→ Text passage:
This is another place where writing a synopsis can help. If you know the vision for your book, you can quickly judge whether the comments you receive:
- Fit within your existing structure for the book (tweaks)
- Alter the structure of the book (rewrites)
- Are complete nonsense (self-serving blah blah blah)
And if you’ve presented your best book to your beta readers, the nitnoid comments will be at a minimum and probably actually useful.
When you’re reading comments, the first thing you want to do is sort out the nonsense comments. To some extent, any comment that you get on a manuscript is self-serving: your beta-readers wouldn’t be reading your work if they didn’t get something out of it:
- They enjoy reading your work and want you to get out the best book possible (whatever their particular version of “best” is).
- They want to learn more about writing, and your work brings up topics they want to discuss.
- They want to help you get better at writing, because helping people feels good.
- They want to help you get better at writing, because they’re paying forward a debt to someone who helped them.

→ Brief: Say whether each statement agrees with the passage on beta readers' comments, answering yes or no and quoting the deciding words: 1. When reading comments, the first step is to sort out the nonsense comments. 2. Comments that alter the structure of the book are called tweaks. 3. Some beta readers help because they are paying forward a debt.

→ Dataset excerpt:
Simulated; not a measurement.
{"formula": "ZrO2", "space_group": "Pca2_1", "property": "spontaneous polarisation and its reversal", "method": {"name": "r²SCAN, by the Berry phase along a path from a relaxed non-polar structure, at 0 K", "program": "The DFT code, with our own scripts for that structure, the path, the branch and the barrier", "known_error": "In our tests on 22 ferroelectric phases, the polarisation at 0 K was typically 28% from the one measured at finite temperature and usually too high, by half or more in all five with barriers under 5 meV per atom. At worst it was 6.6 times the measured one in SrBi₂Ta₂O₉ and 3.5 times in Sn₂P₂S₆, or 1.9 and 2.3 times other published values, which we took up only after seeing those misses. No measurement tests the barrier or the field."}, "notes": ["The polarisation is the change from the reference, a non-polar structure halfway to the reversed crystal, on the one branch that the Berry phase follows over 6 points of a path from there to the crystal, which are interpolated and not relaxed. It is the charge that this route carries, and one that moves other atoms, or turns whole molecules, can give another size or the opposite sign.", "The reference was relaxed with its symmetry held, and is given with its own axes, origin and order of sites.", "The ideal field comes from the path's steepest slope of the energy against the polarisation, with the whole crystal turning over at once. Real crystals switch at far lower fields, by moving the walls between domains, if they don't break down first.", "The remaining notes are on the crystal's structure and ground state.", "The gap in r²SCAN is typically 20 to 30% too narrow, by our tests."], "caution": "Some of these results are doubtful; see the notes after them.", "structure": {"cell": {"a": 5.287, "b": 5.073, "c": 5.098}, "sites": [["Zr", "4a", 0.0306, 0.2335, 0], ["O", "4a", 0.1341, 0.4322, 0.3584], ["O", "4a", 0.2294, 0.9636, 0.7512]], "relaxed_in": "r²SCAN", "starting_structure": "a calculated one from the Materials Project"}, "values": {"spontaneous_polarisation_μC_per_cm2": 51.5, "switching_barrier_upper_bound_meV_per_atom": 19.4, "polar_well_depth_upper_bound_meV_per_atom": 9.9, "ideal_switching_field_upper_bound_MV_per_cm": 18.8, "its_components_along_the_axes_μC_per_cm2": {"c": -51.5}, "quanta_between_branches_μC_per_cm2": {"c": 59.7}, "shifts_along_the_polarisation_Å": {"Zr": 0.28, "O1": -0.27, "O2": 0.27}, "reference_band_gap_eV": 4.6, "reference_energy_above_the_crystal_meV_per_atom": 9.9, "reference_structure": {"space_group": "P4_2/nmc", "origin_choice": 2, "cell": {"a": 3.601, "c": 5.228}, "sites": [["Zr", "2a", 0.75, 0.25, 0.75], ["O", "4d", 0.25, 0.25, 0.0532]]}}, "ground_state": {"method": "r²SCAN", "program": "dft", "energy_above_hull_meV_per_atom": 17, "magnetic_order": "none"}, "notes_on_the_results": {"notes": ["The shifts of the crystal's sites run from the reference to the crystal, and are measured from the mean of the O atoms. The largest shift in any direction is 0.55 Å, of O.", "The path has a hump, 50% of the way from the crystal to the reference. It may be far smaller or absent on a better path, and another route could be easier. Without the hump, the barrier would be the reference's own height.", "The path has a gap at every point that was calculated.", "Of six possible references that were found, DFT was given only the two that a learned potential, PET-OMat, chose after relaxing each itself. No value here is the potential's.", "The remaining notes are on the crystal's structure and ground state.", "The crystal lies 17 meV per atom above another structure of this formula, a measured one (COD 2300296) in space group P2_1/c."]}, "run_times": {"this_property": ["The learned potential PET-OMat, screening of polarisation-switching paths (12 atoms, 6 paths): 21 s on 4 vCPUs (Intel Xeon).", "r²SCAN relaxation, 3 runs (12 atoms): from 36 s (96 k-points, 4 steps) to 59 s (72 k-points, 7 steps) on 4 vCPUs, summing to 2.2 min.", "r²SCAN relaxation (12 atoms, 250 k-points, 2 steps): 10 s on 16 vCPUs (AMD EPYC).", "r²SCAN single point, 2 runs: 2 s (6 atoms, 500 k-points) and 5 s (12 atoms, 250 k-points) on 4 vCPUs (AMD EPYC).", "r²SCAN single point with band energies, 2 runs (6 atoms, 150 k-points): 2 s (bands at 10 k-points) and 3 s (bands at 98 k-points) on 4 vCPUs (AMD EPYC).", "r²SCAN single point with Berry-phase polarisation, 6 runs (12 atoms, 5×5×5 k-mesh): 10 to 26 s each on 4 vCPUs (AMD EPYC), summing to 92 s.", "Together these used 20 vCPU-minutes."]}}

→ Result of the task:
1. Yes: "the first thing you want to do is sort out the nonsense comments"
2. No: "Alter the structure of the book (rewrites)"
3. Yes: "they’re paying forward a debt to someone who helped them"